The Worker Protection (Amendment of Equality Act 2010) Bill has received Royal Assent as of this month.
The initial bill drafting proposed liability on employers for harassment of their employees by third parties, such as a customer, client, supplier or contractor, which meant an employee could therefore be harassed by simply overhearing an offensive conversation.
It also proposed a proactive duty for employers to take all reasonable steps to prevent harassment of their workforce, such as training for managers and staff, and robust procedures for responding to complaints.
Amendments were made at the House of Lords stage, such as the removal of proposed third-party liability and of the word all from the proactive duty on employers to take reasonable steps to prevent harassment section. The House of Commons then considered and approved the amendments.
Kate Palmer, HR advice and consultancy director at Peninsula, said: “Sexual harassment is unwanted conduct of a sexual nature that creates an intimidating, hostile, degrading, humiliating or offensive environment. It is surprising that the government has made such amendments to remove from the bill the proposed liability on employers for harassment of their employees by third parties and diluted the duty on employers to prevent sexual harassment.
“The increase in regulation for employers and resulting claims that may have occurred because of the initial drafting of the bill is now likely diminished because of these latest changes. It is vital for employers to remember that the prevention of harassment should remain a central focus given that sexual harassment remains prevalent, and that claims by employees who have been harassed by third parties could still be made indirectly through constructive dismissal claims.”

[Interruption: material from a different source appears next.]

was found, and a hydrogen-like model with a calculated band mass of 0.14 free-electron masses binds it by roughly 0.021 eV. No negative state was found to be stable in the gap.", "Counting from the valence-band top, the study from r²SCAN's energies, in the same gap, has (+1/0) shallow, about 0.021 eV from the conduction-band bottom by a hydrogen-like model.", "At a charge of +1, it has 4 Se at 2.49 Å and 6 Zn at 2.86 to 2.94 Å.", "The defect's own relaxation in HSE06 gained 0.01 eV at +1, 0.01 eV at 0 and 0.01 eV at −1.", "Where Cu has a partly filled d or f shell, its levels are less sure, since its starting structures and spins come from semilocal functionals, and a hybrid too can misplace such a shell.", "These further numbers aren't settled. Another state at a charge of 0 isn't counted, since a carrier has a wide orbital, which in so small a cell gains too much by exchange with itself. If it is counted, then by HSE06's own states, at +1, 0 and −1, (+1/0) lies 0.65 eV inside the conduction band. The energy of so spread an electron depends on the cell. At its one k-point, the perfect crystal's lowest empty level lies 1.12 eV above the conduction-band bottom, and the electron gains up to 0.11 eV by exchange with itself.", "A shallow level's depth isn't the hybrid's own, since the model takes the mass and permittivity that the study in r²SCAN used. HSE06 often makes so wide a gap too narrow, by a few tenths of an eV or, in the widest, by over 2 eV, so levels may lie further from one edge or both than is given, and one just inside the true gap may be missed."], "on DD-RSH-CAM": ["Our DFT code then relaxed the perfect cell and four of the defect's structures in DD-RSH-CAM, on the same lattice. The perfect cell's atoms hardly moved. The valence-band top is the perfect cell's highest level, moved by DD-RSH-CAM's step from its k-point to the true top, and the gap of 3.1 eV is DD-RSH-CAM's by our DFT code. DD-RSH-CAM's share of exact exchange falls from 100% at short range to 16% at long range, which is the inverse of the crystal's electronic permittivity, and is half way between at 0.4 Å.", "At each structure's end our DFT code searched for a lower electronic state, with the net spin free. The atoms were held in that search, so it can miss a state that is lower only once they have moved. For the states that count it found none more than 0.03 eV lower.", "With r²SCAN, VASP also relaxed the states that are stable or nearly so in a larger supercell, of 128 atoms whose images lie 16.0 Å apart, and corrected them likewise. That changed their energies by −0.02 eV at +1. DD-RSH-CAM wasn't run in that cell, and its energies at those charges are given the same changes. Any other charge takes the change of the nearest one that was repeated.", "As the Fermi level rises through the gap, the defect's charge goes from +1 to 0. (+1/0) is shallow: no deeper state of its electron was found, and a hydrogen-like model with a calculated band mass of 0.14 free-electron masses binds it by roughly 0.021 eV. No negative state was found to be stable in the gap (though the crossing (+1/−1) lies only 0.43 eV inside the conduction band).", "Counting from the valence-band top, the study from r²SCAN's energies, in HSE06's gap of 2.4 eV, has (+1/0) shallow, about 0.021 eV from the conduction-band bottom by a hydrogen-like model.", "At a charge of +1, it has 4 Se at 2.49 Å and 6 Zn at 2.87 to 2.94 Å.", "The defect's own relaxation in DD-RSH-CAM gained 0.01 eV at +1, 0.02 eV at 0 and 0.03 eV at −1.", "Where Cu has a partly filled d or f shell, its levels are less sure, since its starting structures and spins come from semilocal functionals, and a hybrid too can misplace such a shell.", "These further numbers aren't settled. Another state at a charge of 0 isn't counted, since a carrier has a wide orbital, which in so small a cell gains too much by exchange with itself. If it is counted, then by DD-RSH-CAM's own states, at +1, 0 and −1, (+1/0) lies 0.49 eV inside the conduction band. The energy of so spread an electron depends on the cell. At its one k-point, the perfect crystal's lowest empty level lies 1.11 eV above the conduction-band bottom, and the electron gains up to 0.26 eV by exchange with itself.", "A shallow level's depth isn't the hybrid's own, since the model takes the mass and permittivity that the study in r²SCAN used."]}, "run_times": ["HSE06 single point, with a search for lower states, in our DFT code (54 atoms): 14 s on one H200.", "HSE06 relaxation, with a search for lower states, in our DFT code, 5 runs (54 to 55 atoms): 12 to 22 s each on one H200.", "HSE06 band edges of the host in our DFT code (2 atoms): 6 s on 16 vCPUs (AMD EPYC).", "DD-RSH-CAM single point, with a search for lower states, in our DFT code (54 atoms): 23 s on one H100.", "DD-RSH-CAM relaxation, with a search for lower states, in our DFT code (54 atoms): 20 s on one H100.", "DD-RSH-CAM band edges of the host in our DFT code (2 atoms): 9 s on 16 vCPUs (AMD EPYC).", "DD-RSH-CAM relaxation, with a search for lower states, in our DFT code, 4 runs (55 atoms): 22 to 42 s each on one H200.", "HSE06 single point of a reference in our DFT code (1 atoms): 14 s on 8 vCPUs (AMD EPYC).", "r²SCAN single point, with a search for lower states, in our DFT code, 2 runs (54 to 55 atoms): 35 to 43 s each on 8 vCPUs (AMD EPYC).", "r²SCAN single point of a reference in our DFT code (1 atoms): 4 s on 8 vCPUs (AMD EPYC)."]}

Chantelle de Filippis, employment associate at Stevens and Bolton, added: “The new legislation strengthens existing protection and places a preventative duty on employers to ensure that reasonable steps to prevent sexual harassment in the workplace are taken. What is considered reasonable will vary depending on factors including the size of the workforce and relevant industry or sector, so it is crucial that employers consider what measures to take, particularly in light of new, hybrid working environments.”